Battery Valleau (1907-1917) - Battery John Valleau is a concrete Endicott Period Coastal Battery located on Fort Casey (1), Whidbey Island, Island County, Washington . Named in G.O. 194, 27 Dec 1904, after 1st Lt. John Valleau, 13th U.S. Infantry, who was killed in an assault on Queenstown Heights, Upper Canada, 13 Oct 1812, during the War of 1812. The Battery was begun in October 1903 and completed in March 1907 and transferred to the Coast Artillery on 22 May 1907 at the cost of $92,125. All four guns were transferred from the Battery in 1917.
Part of the Harbor Defense of Puget Sound. Battery Valleau was designed to protect the Straight of Juan De Fuca and the Admiralty Inlet to Puget Sound.

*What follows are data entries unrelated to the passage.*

optB88-vdW predicts that Zr6InSb in Pm-3 has a density of states within about 0.4 eV of the Fermi level of 1.274 states/eV per atom.
PET-OMAD-S (machine-learned potential) gives lanthanum at the strontium position in Ag2SrSi2 in #139 (1 in 5) a substitution energy of -0.90 eV.
PBEsol+DMFT predicts that Cr substituting for Mn (next to 6 Co and 2 Mn) in Mn4Co3 in R-3 (1 in 16) has a largest lasting moment of a d shell in the paramagnet of 3.331 μB and a largest instantaneous moment of a d shell of 3.542 μB.
GGA-PBEsol gives Ir8SiO15 in #1 (middle pair) a shortest distance between the two Si atoms of 2.794 Å.
r²SCAN+D3(BJ) predicts that GaIn3Se4 in #6 has an energy of formation of -0.65 eV/atom.
HISS predicts that the (110) face of NiCoFe3 in #99 (3.5 Å film) (remark: doubtful: it includes the strain energy of another functional's geometry) has a surface energy of 1.47 J/m2.
GGA-PBEsol gives the (010) face of AlGaIn2S6 in #15 (7.8 Å film) an electron affinity of 5.00 eV.
PBEsol+DMFT predicts that PtCr3Zr8 in #21 has a largest lasting moment of a d shell in the paramagnet of 1.321 μB, a largest instantaneous moment of a d shell of 2.425 μB and a mass enhancement of the quasiparticles of 1.340.
PBEsol+DMFT predicts that AuCo4Zr in #216 has a largest lasting moment of a d shell in the paramagnet of 0.697 μB and a largest instantaneous moment of a d shell of 1.563 μB.
r²SCAN predicts that Ti substituting for Sr in SrCu2O2 in I41/amd (1 in 6) has a mean distance from the doped site to its 6 nearest neighbours of 2.021 Å and a change in volume per atom of -1.692 %.
GGA-PBEsol predicts that tin at the gallium position in GaMg in #2 (1 in 16) has a density of states within about 0.4 eV of the Fermi level of 0.310 states/eV per atom.
optB88-vdW predicts that a neutral Si vacancy in Mn3Si in Fm-3m (32-atom cell) has a density of states within about 0.4 eV of the Fermi level of 1.010 states/eV per atom, a spin polarisation near the Fermi level of 24.83 %, a net spin moment of the cell of 25.78 μB and a largest spin moment on one atom of 2.017 μB.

Originally built with four, 6" M1905 rifles mounted on M1903 disappearing carriages in two separate batteries connected at an angle to one another. Each of these batteries is a two-story battery with two guns located on the upper level and the magazines and service rooms on the lower level. On the lower level of each battery, a common shell room and a common powder room serve both gun positions. Electrical power was provided from either the plant at Battery Moore, the central power plant, or commercial power. No shell or powder hoists were provided.
World War I
The U.S. entry into World War I resulted in a widespread removal of large caliber coastal defense gun tubes for service in Europe. Many of the gun and mortar tubes removed were sent to arsenals for modification and mounting on mobile carriages, both wheeled and railroad. Most of the removed gun tubes never made it to Europe and were either remounted or remained at the arsenals until needed elsewhere. The four 6" guns at Battery Valleau were listed for service overseas on 27 Aug 1917 and by 18 Jul 1918, they had been transferred. The guns were actually transferred on 31 Dec 1917 to Watervliet Arsenal, three of them were actually shipped to France (#18, #21, #22). These three guns were all returned to the U.S. after the end of the war and all three were reused in World War II batteries. The fourth gun, #22, did not make it overseas and was not reused in World War II.
Battery Valleau was not rearmed after the end of World War I and the carriages were all scrapped on 26 May 1920.
The battery was clean and dry when visited. No guns or carriages were in place.